Provided passage>

Planetary Scientist/Principal Investigator
TES,
THEMIS and Mini-TES
Arizona State University
Arizona, USA

What would you consider your greatest technological accomplishment?

I would say just designing and building and getting the TES [Thermal Emission Spectrometer] instrument to Mars.  And it really is a team activity.  There are sixty people who were involved with that.  So, I am not a technologist by training, I'm a scientist, but the opportunity of working with that team of people and getting that instrument built ... It didn't exist before we started and now we have sort of created something.

How did the "Mars Observer" become lost, and did you recover any information from that mission?

We think it was lost by an explosion in the fuel system, just prior to when the rocket engines would have fired to slow it down and put it in orbit around Mars.  It is a complex system of two chemicals that mix together.  They are supposed to mix together in the rocket engine and that's what they burn and they cause the rocket to fire.  It looked as though those two chemicals mixed in one of the fuel lines and something the size of a straw blew a hole in it the size of a pea and that was it.  All the fuel came out.  A tiny little mishap can destroy a whole mission.

It was a very discouraging time for everybody involved.  At that point, we had no idea that we would get an opportunity to do it again.  It turns out that NASA said this was a very important mission, they were very important instruments, so out of that failure came Mars Global Surveyor.  Actually, it turned out to be a good thing because NASA said, instead of an extremely expensive mission, a billion dollar mission once every ten years, which is how we had been exploring Mars, they said, let's send less expensive missions so if we lose them it is not as catastrophic a failure.  Let's send a $200,000,000 mission every two years.  The cost is the same but now you are sending a lot more spacecraft to Mars.  That's the program we have now.  Every two years, something goes to Mars.  So it actually turned out to be a good thing.  Painful, but a good thing.

What was the motivation behind building the TES, and what did you hope for it to accomplish?

Complete the following>
- 1) Using the interview about Mars missions, give a short answer to each of these:
(a) How many people were involved with the work on the TES instrument?
(b) What size was the hole blown in the fuel line?
(c) Which mission came out of the loss of the "Mars Observer"?
- 2) List, in order, every sentence in the interview about Mars missions that ends with a question mark.

Data extracts>

ML estimates for materials that may not exist:

| Formula | Symmetry | Functional | Result |
|---|---|---|---|
| GaTl | I41/amd | ML-r²SCAN | density of states at the Fermi level 0.41 per eV per atom |
| Ca3Ag3In8 | Immm | ML-r²SCAN | absorptive part of the interband relative permittivity at 0.5 eV 44 |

Y on an amorphous ZrO2 substrate by ML-r2SCAN (remark: a learned potential made the glass; this method failed a lab check) => effective work function 3.58 eV
AlTa on an amorphous HfO2 substrate by ML-r2SCAN (remark: a learned potential made the glass; this method failed a lab check) => effective work function 3.58 eV
crystalline Sr3Mg on an amorphous HfSiO4 substrate by ML-r2SCAN (remark: a learned potential made the glass; this method failed a lab check) => effective work function 3.62 eV
crystalline Pt3Tc on an amorphous HfO2 substrate by ML-r2SCAN (remark: a learned potential made the glass; this method failed a lab check) => effective work function 5.02 eV
OsSr on amorphous HfO2 by ML-r2SCAN (remark: a learned potential made the glass; this method failed a lab check) => effective work function 3.30 eV
crystalline PtRe on an amorphous Al2O3 substrate, with 2 interfacial O atoms per nm² by ML-r2SCAN (remark: a learned potential made the glass; this method failed a lab check) => effective work function 5.27 eV
crystalline PdW on an amorphous ZrO2 substrate by ML-r2SCAN (remark: a learned potential made the glass; this method failed a lab check) => effective work function 4.18 eV
crystalline VPt on amorphous HfO2 by ML-r2SCAN (remark: a learned potential made the glass; this method failed a lab check) => effective work function 4.31 eV
Y3W on an amorphous Al2O3 substrate by ML-r2SCAN (remark: a learned potential made the glass; this method failed a lab check) => effective work function 3.38 eV
crystalline Ta3NbC4 on an amorphous ZrO2 substrate by ML-r2SCAN (remark: a learned potential made the glass; this method failed a lab check) => effective work function 3.91 eV
PbTa on amorphous Al2O3 with 7 O/nm² between them by ML-r2SCAN (remark: a learned potential made the glass; this method failed a lab check) => effective work function 4.73 eV
BeMn on amorphous HfO2 with 2 O/nm² between them by ML-r2SCAN (remark: a learned potential made the glass; this method failed a lab check) => effective work function 3.88 eV
Sr3La on an amorphous HfO2 substrate by ML-r2SCAN (remark: a learned potential made the glass; this method failed a lab check) => effective work function 3.23 eV
Ca3Pt on amorphous ZrO2 by ML-r2SCAN (remark: a learned potential made the glass; this method failed a lab check) => effective work function 3.55 eV
Nb3Pt on amorphous ZrO2 by ML-r2SCAN (remark: a learned potential made the glass; this method failed a lab check) => effective work function 3.98 eV
crystalline Ti3Ir on an amorphous HfO2 substrate by ML-r2SCAN (remark: a learned potential made the glass; this method failed a lab check) => effective work function 3.71 eV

Predictions of a model fitted to DFT for real and hypothetical materials (not first-principles results)

formula & space group & method & spin polarization P of the electric current [%] \\
\hline
Mn9Si5Os6 & P3m1 & ML-r²SCAN & -3 \\
Sc$_3$Co$_8$Ca & R3m, rhombohedral & ML-r²SCAN & 45 \\
UCuGa$_2$ & I4/mmm, tetragonal & ML-r²SCAN & -29 \\
Ir$_5$GaAl$_4$ & P4/mmm, tetragonal & ML-r²SCAN & 6 \\
MnIn$_2$Al$_6$ & P-62m, hexagonal & ML-r²SCAN & 21 \\
BaCo$_4$CuAs$_2$P$_2$ & P-3m1, trigonal & ML-r²SCAN & 25 \\
La$_3$AuCu$_2$ & P4/mmm, tetragonal & ML-r²SCAN & -8 \\
Mn$_6$GaSb$_2$ & P-62m, hexagonal & ML-r2SCAN+rVV10 & 46 \\
Y2Ni3RhGa4 & P-4m2 & ML-r²SCAN & 11 \\
La3FeAl4 & C2/m & ML-r²SCAN & 11 \\
GdAuAs$_2$ & Cmce, orthorhombic & ML-r²SCAN & -4 \\
V3Cr13 & Amm2 & ML-r²SCAN & 1 \\
Sr$_4$IrAsTe$_2$ & P2/m, monoclinic & ML-r2SCAN+rVV10 & -15 \\
Sr$_4$YRe$_2$O$_{12}$ & R-3m, rhombohedral & ML-r²SCAN & 100 \\
Sc12Ni5Bi & Immm & ML-r²SCAN & -1 \\
HfVCo & Cmcm, orthorhombic & ML-r²SCAN & 8 \\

Learned estimates of DFT results for materials that may not exist

ML-r2SCAN run on ZrNi₄Ca (F4̄3m, cubic), single Ca ↔ Zr site swap, charge: 0 finished: energy to exchange two nearby atoms = 0.3 eV
ML-r2SCAN+rVV10 with HSE06 band edges run on HgIn4As4Se (R3m), Dy on Hg's site (remark: further charges may be stable; 4f levels left out) finished: transition level above valence band (+1/0) = 0.3 eV
ML-r2SCAN+rVV10 run on Ba₂C₃O₈ (P2₁/c, monoclinic) finished: shear modulus = 20 GPa
ML-r2SCAN+rVV10 run on Ge(110) (Fd3̄m) on a WSe₂(0001) (P6₃/mmc) substrate (remark: this method failed a lab check) finished: work of separation = 0.3 J/m²
ML-r2SCAN+rVV10 run on C₁₁H₁₁P₃O₂S (P1̄, triclinic) finished: mean electron mass = 5 electron masses
ML-r2SCAN+rVV10 with HSE06 band edges run on SeTl₂ (C2/c, monoclinic), Hᵢ defect, under the most favorable growth conditions for the defect (remark: further charges may be stable) finished: formation energy with Fermi level in mid gap = 1.3 eV
ML-r2SCAN run on PbGa2O4 (Ama2) finished: static permittivity = 18
ML-r2SCAN run on TiTa₂Si₂ (P4/mbm, tetragonal) finished: bulk modulus = 203 GPa
ML-r2SCAN run on Y₂NiCr₂ (Immm, orthorhombic) finished: plasma frequency = 2.2 eV
ML-r2SCAN run on Ta₈Se₁₅ (011) (P1̄, triclinic) finished: work function = 5.1 eV
ML-r2SCAN+rVV10 run on amorphous silicon calcium aluminum oxynitride (Ca/(Si+Ca+Al) = 0.26, Al/(Si+Ca+Al) = 0.15, N/(N+O) = 0.44) (remark: a learned potential made the glass) finished: formation energy = -2.3 eV/atom
ML-r2SCAN+rVV10 run on Y₂SiO₅(001) (X2 oxyorthosilicate type) with a Ni(111) overlayer (remark: this method failed a lab check) finished: work of separation = 1.2 J/m²
ML-r2SCAN+U run on Au₂W₃O₁₂ (R3̄c, rhombohedral) finished: predicted band gap = 1.9 eV
ML-r2SCAN with HSE06's shift run on amorphous Si₀.₄Al₀.₃₄Hf₀.₂₆O₁.₈₃ (remark: a learned potential made the glass; this method failed a lab check) finished: predicted Tauc gap = 6.1 eV
ML-r2SCAN+rVV10 with HSE06 band edges run on AgCd₂BS₄ (I4̄2m, tetragonal), Ag(Cd) defect, under the most favorable growth conditions for the defect (remark: further charges may be stable) finished: formation energy with Fermi level in mid gap = 0.0 eV
ML-r2SCAN, quasi-harmonic to first order run on Mg₃GeO₅ (P6₃mc, hexagonal) finished: mean linear thermal expansion at 300 K by r2SCAN = 9 10⁻⁶/K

Values estimated by a neural network for known or invented materials (not simulated directly):

ML-r²SCAN run on glassy Se₄₃Si₃₅Ag₂₂ (remark: a learned potential made the glass) finished: static dielectric constant = 13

Properties predicted by machine learning for known or invented materials (not calculations):

Formula  Space group  System  Functional  Remark  Formation energy with Fermi level in mid gap [eV]
ordered In0.5Al0.5P  I-42d, tetragonal  Na interstitial, optimal growth conditions for forming the defect  ML-r²SCAN with HSE06 band edges  further charges may be stable  1.3
Li2PbSiSe3S  Cm, monoclinic  vacant Li site, optimal growth conditions for forming the defect  ML-r²SCAN+rVV10 with HSE06 band edges  further charges may be stable  0.0
scandium aluminum carbide (ScAl3C3)  P6_3/mmc, hexagonal  H interstitial, optimal growth conditions for forming the defect  ML-r²SCAN with HSE06 band edges  further charges may be stable  1.0
BaCa2(CO3)2F2  Cmcm  Cs on Ba's site, in the growth that favours it most  ML-r²SCAN with HSE06 band edges  further charges may be stable  -0.4
CaAl2O4  P21/c  F on O's site, in the growth that favours it most  ML-r²SCAN with HSE06 band edges  further charges may be stable  -0.2
yttrium silver hafnium sulfide (YAgHfS4)  Imma, orthorhombic  S-on-Hf antisite, optimal growth conditions for forming the defect  ML-r²SCAN+rVV10 with HSE06 band edges  further charges may be stable  2.3
Tl4O(CO3)  P2_1/m, monoclinic  O self-interstitial, optimal growth conditions for forming the defect  ML-r²SCAN with HSE06 band edges  further charges may be stable  1.3
As2S3  P-1, triclinic  O replacing As, optimal growth conditions for forming the defect  ML-r²SCAN+rVV10 with HSE06 band edges  further charges may be stable  1.5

Q: What does ML-HSE06+SOC give for In0.5625Al0.4375As0.6875Sb0.3125/InAs0.9375Sb0.0625 (substrate: In0.375Ga0.625As(001)) (remark: this method failed a lab check)?
A: The valence band offset E_v(first layer) − E_v(second layer) is 0.01 eV.

Q: What does ML-r2SCAN give for La3Os (P6322)?
A: The predicted E_g is 0.00 eV.

Task: estimate the ML-HSE06+SOC result for In0.125Ga0.875As0.9375P0.0625/AlAs on GaAs(001) (remark: this method failed a lab check).
Answer: valence band offset E_v(first layer) − E_v(second layer) 0.61 eV

Q: What does ML-r²SCAN+rVV10 give for NiGa2Se4 (Cmc21) (at 300 K)?
A: The isotopically pure lattice thermal conductivity is 6.9 W/(m·K).

Q: What does ML-r2SCAN give for BaMg2Sn2 (P4/nmm)?
A: The room-temperature resistivity is 30.2 μΩ-cm.

Q: What does ML-r2SCAN give for K2Pb2Ge2O7 (P-3)?
A: The average electron effective mass is 0.62 m_e.

Q: What does ML-r²SCAN+rVV10 with HSE06 band edges give for Rh(100)/1L-GaS (remark: this method failed a lab check)?
A: The n-type barrier height is 1.05 eV.

Q: What does ML-r²SCAN+U give for Cu3Re2O10 (P-1)?
A: The effective mass of a hole (m*_h) is 13.0 m_e.

Q: What does ML-PBEsol give for CoCu8 (I4/mmm)?
A: The predicted E_g is 0.00 eV.

Task: estimate the ML-r²SCAN+rVV10 with HSE06 band edges result for Cu(001) on GaPO4(01−12) (berlinite structure).
Answer: n-type barrier height 2.43 eV

Task: estimate the ML-r²SCAN with HSE06's shift result for a-Al2O3–TiO2 (62.6 mol% Al2O3, 37.4 mol% TiO2) (remark: a learned potential made the glass; this method failed a lab check).
Answer: predicted optical gap E_opt from Tauc extrapolation 4.34 eV

Q: What does ML-r2SCAN give for C3H5N9O4(111) (P21/m) (from the bulk band edges)?
A: The valence band maximum below the vacuum level is 6.91 eV.

Task: estimate the ML-r2SCAN result for HfPt on amorphous Al2O3 with 7 O/nm² between them (remark: a learned potential made the glass; this method failed a lab check).
Answer: effective work function 4.32 eV

Q: What does ML-r2SCAN give for TlCu6S4 (P3m1)?
A: The formation energy from the elements is -0.23 eV per atom.

Task: estimate the ML-r²SCAN with hybrid band edges result for an a-Al0.6Si0.4O1.7/InGaAs2 stack (remark: a learned potential made the glass; this method failed a lab check).
Answer: electron barrier height 3.92 eV

Q: What does ML-r²SCAN+rVV10 with HSE06 band edges give for fcc Ac(100) on rhombohedral Sb2Te2Se(0001) (remark: this method failed a lab check)?
A: The n-type barrier height is -0.19 eV.

Task: estimate the ML-HSE06+SOC result for GaAs0.3125P0.5625Sb0.125/Si0.46875Ge0.40625Sn0.125 (substrate: GaAs(110)) (remark: this method failed a lab check).
Answer: valence band offset E_v(first layer) − E_v(second layer) -0.41 eV

Task: estimate the ML-r²SCAN with HSE06 band edges result for tantalum-site palladium (PdTa) in TaON (C2/m) (remark: further charges may be stable).
Answer: acceptor level (0/−1) above E_v 1.40 eV

Q: What does an ML model of a learned potential give for amorphous Si82Y10La6Al2 oxide?
A: The dens. is 2.71 g/cm^3.

Task: estimate the ML-r²SCAN on a learned potential's paths result for Si_i diffusion in Co7PSi16 (Fm-3m) (path: the easiest).
Answer: diffusion energy barrier 1.67 eV

Task: estimate the ML-r2SCAN result for Li6MgO4(201) (P42/nmc).
Answer: valence band maximum below the vacuum level 4.16 eV

Task: estimate the ML-r²SCAN+rVV10 result for C28H28CuN14 (P-1).
Answer: effective mass of a hole (m*_h) 17.0 m_e

Q: What does ML-HSE06 give for CsKPtP2 (Cmcm)?
A: The predicted E_g is 1.34 eV.

Q: What does ML-r²SCAN with HSE06 band edges give for oxygen-site chlorine (Cl_O) in BiVO4 (I41/amd) (remark: further charges may be stable)?
A: The donor level (+1/0) above E_v is 2.59 eV.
According to ML-r2SCAN+rVV10 with HSE06 band edges, Fd-3m Si(110) on I-42d ZnSnP2(110), fit 2 has a valence offset (film less substrate) of 0.2 eV. At the ML-r2SCAN+rVV10 level, CsScF₃ (P6₃/mmc, No. 194) shows an estimated band gap of 0.0 eV. According to ML-r2SCAN+rVV10 with HSE06 band edges, Tl(0001) on BeO(11−20) (wurtzite structure) has an electron barrier of 4.4 eV. At the ML-DFT (r2SCAN) level, a neutral vacancy on the O sublattice (V_O) in Sr₂RuMoO₆ (I4/m, No. 87) (oxygen chemical potential at its upper limit) shows a formation energy of 4.6 eV. At the ML-r2SCAN with hybrid band edges level, amorphous Y0.7Sc0.3O1.09N0.27 on 4H-SiC (remark: a learned potential made the glass; this method failed a lab check) shows an electron barrier of 0.0 eV. According to ML-DFT (r2SCAN), a neutral O vacancy in Sr2BiVO6 (R-3) (O-rich) has a formation energy of 3.2 eV. At the ML-r2SCAN+rVV10 level, Tl<sub>2</sub>YInCl<sub>6</sub> (R3) shows a hole mass of 2.4 m_e. According to ML-DFT (r2SCAN), C<sub>4</sub>H<sub>6</sub>O<sub>3</sub>N<sub>2</sub> (P2<sub>1</sub>2<sub>1</sub>2<sub>1</sub>) has a hole mass of 9 m_e. At the ML-DFT (r2SCAN) level, neutral V<sub>Zn</sub> in InPmSmZn (P4mm) (Zn-rich conditions) shows a formation energy of 1.1 eV. At the ML-r2SCAN+rVV10 level, monolayer GaTe on Ca2N shows a unrelaxed work of separation of 1.5 J/m². According to ML-DFT (r2SCAN), TbBi2O4Br (P4/mmm) has a hole mass of 1.0 m_e. At the ML-r2SCAN+rVV10 with HSE06 band edges level, S<sub>Cd</sub> in Mg<sub>2</sub>CdS<sub>3</sub> (Cc) (remark: further charges may be stable) shows a transition level above valence band (+1/0) of 1.0 eV. According to ML-DFT (r2SCAN), Ba<sub>3</sub>La<sub>2</sub>Ta<sub>2</sub>PN<sub>9</sub> (I4/mmm) (remark: without LO-TO splitting) has a highest zone-center phonon of 950 cm-1. At the ML-r2SCAN with HSE06's shift level, amorphous Se<sub>0.61</sub>Ge<sub>0.25</sub>Te<sub>0.14</sub> (remark: a learned potential made the glass; this method failed a lab check) shows an estimated Tauc gap of 1.4 eV. According to ML-DFT (r2SCAN), Bi3Si on amorphous Al2O3 (remark: a learned potential made the glass; this method failed a lab check) has an effective work function of 4.3 eV. At the ML-r2SCAN+rVV10 level, the CuZn (110)/Ca-ended CaTiO<sub>3</sub> (010) interface (remark: this method failed a lab check) shows a work of separation of 0.9 J/m². According to ML-DFT (r2SCAN), Na<sub>2</sub>La<sub>2</sub>Ag(BS<sub>3</sub>)<sub>3</sub> (Pm) has a bulk modulus of 39 GPa. According to ML-DFT (r2SCAN), SrCa<sub>3</sub>Zn<sub>4</sub>(110) surface (P4/mmm) has a work function of 3.0 eV. At the ML-DFT (r2SCAN) level, LaRhAg<sub>2</sub> (I4/mmm) shows a bulk modulus of 93 GPa. According to ML-HSE06 + SOC, the interface of In<sub>0.625</sub>Al<sub>0.25</sub>Ga<sub>0.125</sub>As with In<sub>0.0625</sub>Al<sub>0.4375</sub>Ga<sub>0.5</sub>Sb, pseudomorphic on InP(001) (remark: this method failed a lab check) has an electron barrier from the first layer into the second of 0.7 eV. According to ML-r2SCAN+rVV10, monolayer SnS2 on Zn(10-10) has a unrelaxed work of separation of 0.5 J/m². According to ML-hybrid DFT (HSE06), Ac vacancy in Ac6Sb2P4O23 (Cmc21) (remark: further charges may be stable) has a transition level above valence band (+1/0) of 0.7 eV. At the ML model of the study of adsorption in HSE06+D4 (starting from r2SCAN's structures) level, Hf<sub>3</sub>FeN<sub>2</sub>(10-10) surface (P6<sub>3</sub>/mmc) shows an adsorption energy of H by HSE06+D4 of -1.2 eV. At the ML model of the study of a defect (r2SCAN, against HSE06's band edges) level, H<sub>i</sub> in YF<sub>3</sub> (Pnma) (remark: further charges may be stable) shows a defect's formation energy in mid-gap, under the growth that favours it of 1.8 eV.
Neural-network predictions for materials that may not exist:

Cs₄V₂O₇ (space group Ccce) | ML-r²SCAN+rVV10 | hole effective mass: 9.3 m₀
Q: What does ML-HSE06 with spin-orbit coupling where it matters, over all directions give for gallium iron nitride (Ga2FeN3) (Ama2, no. 40) (carriers: electrons)?
A: The me* is 2.69 m_e.

Task: estimate the ML-r2SCAN+rVV10 result for bcc Ta(111) on cubic Ni3Ge(100) (remark: this method failed a lab check).
Answer: work of separation W_sep 5.44 J/m2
A fitted model's guesses for materials that may not exist (not simulated directly).

ML-r2SCAN with HSE06 band edges run on Sn on BP(001) (remark: this method failed a lab check) finished: ΦBn = 1.02 eV
ML-DFT (r2SCAN) run on I1 Na2 O6 Sc1 in R-3 finished: formation enthalpy = -1.82 eV atom⁻¹
ML-DFT (r2SCAN) run on Hf36 N19 in C2/m finished: formation enthalpy = -1.37 eV atom⁻¹
ML-hybrid DFT (HSE06) run on Al1 Mo4 N5 in I4/mmm finished: predicted energy band gap = 0.00 eV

Replies>
- 1)
(a) Sixty
(b) The size of a pea
(c) Mars Global Surveyor

- 2)
What would you consider your greatest technological accomplishment?
How did the "Mars Observer" become lost, and did you recover any information from that mission?
What was the motivation behind building the TES, and what did you hope for it to accomplish?